November now. In the US Art read, reviewed and liked the release of a Fritz Leiber classic, Our Lady of Darkness. Rob reviewed Mark Charan Newton’s Nights of Villjamur on its release in the US. However, one of the biggest releases of the year was the Robert Jordan/Brandon Sanderson novel, Towers of Midnight. The jury’s still out on that one, but there are big reveals as the series heads towards its conclusion. Again, like The Gathering Storm last year, most fans seem to be happy on the whole with Brandon’s interpretation of Jordan’s material. On a smaller scale, but also keeping fans happy, it seems, was Iain Cameron Esslemont’s latest contribution to the Malazan series, Stonewielder.
We saw the release of that perennial Christmas present, a book by Stephen King. This year (unlike last years magnum opus, Under the Dome), it was a fairly slim story collection, Full Dark, No Stars. Mark enjoyed it more than last year's, though as King and the title may suggest, its unremitting bleakness is not the happiest reading experience ever. There was a stir on the Internet as unhappy ebookers complained about the ebook price being generally higher than the 'treebookers'.
In December we have Greyfriar by Clay and Susan Griffith, a vampire mash-up that Rob thought better of than he expected. The UK release of Sanderson’s Way of Kings at the very end of the month no doubt graced many a post-Christmas list.
Rob: 2010 seemed another year for strong debuts across the board, and Fantasy specifically. Athough some of these have been previously mentioned, pulling the debuts together is worthy of not. Blake Charlton’s Spellwright hit the shelves to great buzz across the internet as did N.K. Jemisin’s One Hundred Thousand Kingdoms and Anthony Huso’s The Last Page. Though not technically a debut, Ari Marmell released his first original novel (i.e. non-shared world) The Conqueror’s Shadow which Rob enjoyed quite a bit in 2009 when he read the ARC. Debuts also receiving accolades include Shadow’s Son by John Sprunk, Farlander by Col Buchanan, Empire in Black and Gold by Adrian Tchaikovsky (debut in the US, at least), Tome of the Undergates by Sam Sykes, the aforementioned Left Hand of God by Paul Hoffman, Shades of Milk and Honey by Mary Robinette Kowal, Black Blade Blues by J.A. Pitts, to name only a few. I may have missed some debuts that hit the UK this year.
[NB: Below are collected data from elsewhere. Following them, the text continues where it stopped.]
{"formula": "K2Ga2Ag8Ge2O17", "sg": "C2/m", "xc": "ML-DFT (r2SCAN)", "shear modulus G [GPa]": 35}
{"formula": "Ni3Cu", "sg": "I4/mmm", "case": "(112) surface plane", "xc": "ML-RPBE", "RPBE adsorption energy of H [eV]": -0.4}
{"formula": "antifluorite diiridium phosphide (110) deposited on hexagonal cadmium sulfide (10-10), lattice match 4", "xc": "ML-r2SCAN+rVV10 with HSE06 band edges", "remark": "this method failed a lab check", "n-type Schottky barrier height [eV]": 0.5}
{"formula": "CuYZr3", "sg": "C2/m", "xc": "ML-DFT (r2SCAN)", "incompressibility [GPa]": 80}
{"formula": "Mg2GaCuRh4", "sg": "Pmmm", "case": "Cu and Rh on each other's sites, charge: 0", "xc": "ML-DFT (r2SCAN)", "formation energy of a close antisite pair [eV]": -0.1}
{"formula": "Pt2Sc2O7", "sg": "Fd-3m", "xc": "ML-DFT (r2SCAN)", "isotope-pure κph at room temperature, averaged over directions (BTE, r2SCAN) [W m⁻¹ K⁻¹]": 16}
{"formula": "La8Sb4Te3", "sg": "C2/m", "xc": "ML-r2SCAN+rVV10", "Drude plasma frequency [eV]": 2.6}
{"formula": "CaMg2Zn", "sg": "Pnma", "case": "(101) surface plane", "xc": "ML-DFT (r2SCAN)", "E_surf [J/m2]": 0.7}
{"formula": "monolayer α-In2Se3 (tetrahedral indium down)/tungsten (111)", "xc": "ML-r2SCAN+rVV10", "rigid work of separation [J/m2]": 4.8}
{"formula": "Si6Sb4Se9", "sg": "P1", "case": "Sb_Se, in the growth that favours it most", "xc": "ML-r2SCAN with HSE06 band edges", "remark": "further charges may be stable", "defect formation enthalpy with the Fermi energy at midgap [eV]": 0.9}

OK: to favourites. Always difficult to reduce, in no particular order, Mark’s five for 2010 would be
Kraken by China Mieville;
Thirteen Years Later by Jasper Kent;
The Passage by Justin Cronin;
Sword of Albion/Silver Skull by Mark Chadbourn
Changes by Jim Butcher
(Note: I have only just received Sanderson’s Way of Kings, which is not on release in the UK until 30 Dec 2010: might be added to the list of five, or held over until next year!)
Though I try not to include reissues in my five, honourable mentions go to Jack Vance’s Complete Lyonesse omnibus and Elizabeth Moon’s Deed of Paksenarrion, both re-released this year.
Here are Rob’s favourites from the Fantasy tree of Speculative fiction:
The Desert Spear by Peter V. Brett
The Way of Kings by Brandon Sanderson
Oath of Fealty by Elizabeth Moon
Shadowrise/Shadowheart by Tad Williams (Yeah it’s a cheat, but both were released in 2010 and because Tad tends to write longish and more so as he comes to the conclusion of his epics, are really one book split in two)
Neverland by Douglas Clegg
Since Mark cheated with some reissues, I’ll add that I really enjoyed the reissue of Steven R. Boyett’s Ariel published last year, as well as the recent follow-up Elegy Beach. Also, Night Shade Books continued its admirable and impressive re-issue of Glen Cook’s backlist with an omnibus of one of his early trilogies – Darkwar.